[Senate] World-model improvement detector (driver)
Task
- ID: 428c719e-a95a-40ca-8d8c-cba13e2f60cf
- Type: recurring
- Frequency: every-6h
- Layer: Senate
- Priority: P96
Goal
Detect concrete improvements to the platform's world model — new hypotheses that raise Elo above a threshold, wiki pages that gain substantive citations, datasets that meaningfully reduce uncertainty, analyses that refute/confirm prior claims — and emit
world_model_improvement events that the Economics v2 credit backprop pipeline uses as the root reward signal (see
project_economics_v2_credit_backprop_2026-04-10).
What it does
- Compute deltas since
last_wmi_scan_ts across four signal families:
- Hypothesis Elo gains (rank change above noise floor, verified by multiple judges).
- Wiki page quality jumps (citation count delta, reader score delta, structure improvements).
- Dataset uncertainty reduction (variance of downstream predictions before/after merge).
- Analysis confirmations/refutations (debate consensus shifts, benchmark wins/losses).
- For each delta that crosses its threshold, write a
world_model_improvements row with source_ref, delta_magnitude, signal_family, contributor_graph (author + reviewers + upstream citations).
- Run calibration: compare predicted improvements (from prediction markets) vs. realized — feed the residual into
calibration_slashing driver.
- Emit total daily world-model-improvement score to
logs/wmi-latest.json and the /senate/world-model dashboard.
Success criteria
- Every scan produces either >0 improvement events OR a logged
why_quiet explanation (e.g. "no new hypotheses above threshold in window").
- 100% of emitted events carry a non-empty
contributor_graph (input to PageRank credit backprop).
- No event is emitted twice (UNIQUE(source_ref, signal_family)).
- Threshold drift is tracked: if >50% of events cluster at the minimum threshold, Senate is alerted to retune.
Quality requirements
- No stubs: output must be substantive — link to the meta-quest
quest_quality_standards_spec.md. Events with magnitude = floor and no citation evidence are auto-rejected.
- When operating on >=10 items, use 3-5 parallel agents each handling a disjoint slice (shard by signal_family).
- Log total items processed + items that required retry so we can detect busywork.
- Thresholds are stored in
world_model_thresholds and versioned; changes require a Senate proposal.
- Output feeds discovery-dividend math (
44651656, 5531507e) — schema breaks must bump a version number.
Work Log
2026-04-23 03:30 PDT — Slot 51
- Ran Driver #13 dry-run and then live: emitted 10 pending
citation_threshold_medium world-model improvement rows.

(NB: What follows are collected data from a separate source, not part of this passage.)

DFT results

amorphous In-Ga-Zn-O (In:Ga:Zn = 1:1:2), O atom (bonded to 2 Ga and 1 Zn; 3.13 Å from the defect) at an O vacancy (charge 0; the missing O was bonded to 2 Ga and 1 Zn; nearest metals Ga at 1.6 Å, Ga at 1.6 Å, Zn at 2.4 Å, Zn at 3.2 Å and Zn at 3.6 Å)
functional: DFT (r2SCAN)
remark: not checked against measurements; a learned potential made the glass; with the core hole its sign may differ
ΔE_B(O 1s, initial state) with respect to the pristine-film O average: -0.19 eV
initial-state contribution to the O 1s binding energy shift, referenced to the same atom with no defect present: -0.14 eV

clean C54-TiSi2(001), reaction Si(nPr)(OMe)3 → C6H15O3Si* + H* (by C-H scission; Si(nPr)(OMe)3 = trimethoxy(propyl)silane), 1.57 nm² cell, gas at 10 Pa
functional: transition-state theory on r2SCAN+rVV10
remark: this method missed its lab check on sticking probabilities; a lower, reacted state exists; assumes that the H is carried off; includes a rearrangement of the surface; the slab has a lower form; with estimated vibrations
log10 of the net rate per site in s⁻¹ at 150 °C, ignoring competing reactions: -2.9
log10 of the net rate per site in s⁻¹ at 250 °C, ignoring competing reactions: 0.0
log10 of the net rate per site in s⁻¹ at 350 °C, ignoring competing reactions: 1.8
log10 of the net rate per site in s⁻¹ at 450 °C, ignoring competing reactions: 1.5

- Verified idempotency after the live run: follow-up dry-run reported no new citation/gap/promoted events.
- Consistency audit found 4 high-confidence hypotheses (
confidence_score >= 0.7) missing hypothesis_matured events while the driver reported no-op, caused by the confidence_growth_last_created_at cursor skipping older rows whose confidence crossed the threshold later.

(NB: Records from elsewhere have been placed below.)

Calculated properties

[DD-r²SCANH] CaMg₂N₆Na₂Si₂Sr (#5): calculated smallest direct gap = 4.639 eV
[LDA+U] CaMnO₃ (#63) (remark: doubtful): hole effective mass (harmonic mean over directions) = 3.959 mₑ
[HSE06] Cl₂HgO₂PbSr (#8): θ_D^el = 180.1 K
[r2SCAN] Mn2SiGe (P21), +1.6% biaxial strain in the (001) plane, other dimensions held (remark: doubtful): elastic strain energy = 6.666 meV per atom, average in-plane normal stress (+ tensile, − compressive) = 4.949 GPa
[WC] Al₁₂NbTi₃ (#229) (remark: doubtful: it includes the strain energy of another functional's geometry): ΔH_f = -0.35 eV per atom
[MS-PBEl] NiPdSi (#129): ΔH_f = -0.66 eV per atom
[PBEsol] GeSiTi₂V₂ (#107): mean atomic volume = 14.4 Å3/atom
[r2SCAN] Pt₂Si₄Zr₃ (#12): density of states N(E) averaged over approximately E_F ± 0.2 eV = 0.275 states/eV per atom
[r²SCAN+SOC] Mo₅Ta₂ (#139): mean atomic volume = 16.2 Å3/atom
[PBEsol] PbNi2F6 (P-31m): magnetic moment = 0.44 μB/atom
[WC] Au₂Sb₂Sn (#166): calculated bandgap energy = 0.00 eV
[r2SCAN] O₉Pb₃TaTi₂ (#164), at the lattice parameters of Ba₃TaTi₂O₉: density of states N(E) averaged over approximately E_F ± 0.4 eV = 0.264 states/eV per atom
[r²SCAN+D3(BJ)] C5H8NO3PS (P21/c), at 3 GPa: cell parameter a = 7.358 Å, unit-cell edge length b = 10.41 Å, lattice parameter c = 8.832 Å, ρ_calc = 1.899 g cm⁻³, ⟨d_NN⟩ = 1.156 Å, minimum first-shell coordination distance d_min of O = 1.010 Å
[r2SCAN] Ag₄Ge₂S₄SeTe (#8), (001) plane strained biaxially by -2%: hole effective mass (harmonic mean over directions) = 0.771 mₑ, elastic strain energy = 4.540 meV per atom, average in-plane normal stress (+ tensile, − compressive) = -1.443 GPa
[PBEsol] Dy₂MgS₃ (#164): ΔH_f = -1.98 eV per atom
[SOGGA11] Ag₃BGa₂O₁₂Zn₆ (#23), (010) plane strained biaxially by +0.75%: elastic strain energy = 0.283 meV per atom, average in-plane normal stress (+ tensile, − compressive) = 0.634 GPa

- Plan: remove mutable-signal
created_at watermarks and rely on world_model_improvements DB-level existence checks for idempotency, then backfill the 4 missed rows.

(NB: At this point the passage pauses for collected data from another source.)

Task: estimate the vdW-DF-C09 result for a neutral In vacancy in ScZnInO4 (R3m) (28-atom cell).
Answer: total spin moment ms of the cell 2.999 μB and largest atomic spin magnetic moment 0.570 μB

Task: estimate the PBE result for a Si substitutional on Sb in Al4Sb3P (P-43m, No. 215) (site fraction 1/12) (remark: doubtful).
Answer: total spin moment ms of the cell 0.177 μB and largest atomic spin magnetic moment 0.015 μB

Task: estimate the RPBE result for substitutional P in a sheet of C (carbon) (site fraction 1/32).
Answer: total spin moment ms of the cell 1 μB and largest atomic spin magnetic moment 0.179 μB

Task: estimate the vdW-DF result for a F substitutional on O (site 3 of 4) in HfTi3O8 (P2, No. 3) (F doping level: 12.5%).
Answer: total spin moment ms of the cell 1 μB and largest atomic spin magnetic moment 0.444 μB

DFT results

compound  space group  theory  remark  calculated band gap [eV]
AgAlP2S6  C2  HSE06  -  2.83
Hf4 La3 Nd1 O14  R-3m, #166  HSE06  4f levels left out  5.85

- Implemented the cursor removal for
hypothesis_matured and hypothesis_promoted; both now scan for eligible artifacts missing improvement rows.
- Ran Driver #13 live after the fix: emitted 4 pending
hypothesis_matured rows for the missed high-confidence hypotheses.
- Verified final state: follow-up dry-run no-op; 0 high-confidence hypotheses missing
hypothesis_matured; 0 promoted hypotheses missing hypothesis_promoted.
2026-04-23 04:05 PDT — Codex
- Reviewed in-progress Driver #13 patch and confirmed the mutable-signal cursor issue applies to resolved gaps, high-confidence hypotheses, and promoted hypotheses.
- Added focused regression tests for older hypotheses whose
confidence_score or status changes after cursor advancement.
- Verified:
pytest -q tests/test_detect_improvements.py -> 2 passed; python3 -m economics_drivers.detect_improvements --limit 20 --dry-run -> no-op.
- DB consistency audit: 0 high-confidence hypotheses missing
hypothesis_matured, 0 promoted hypotheses missing hypothesis_promoted, 0 resolved gaps missing gap_resolved.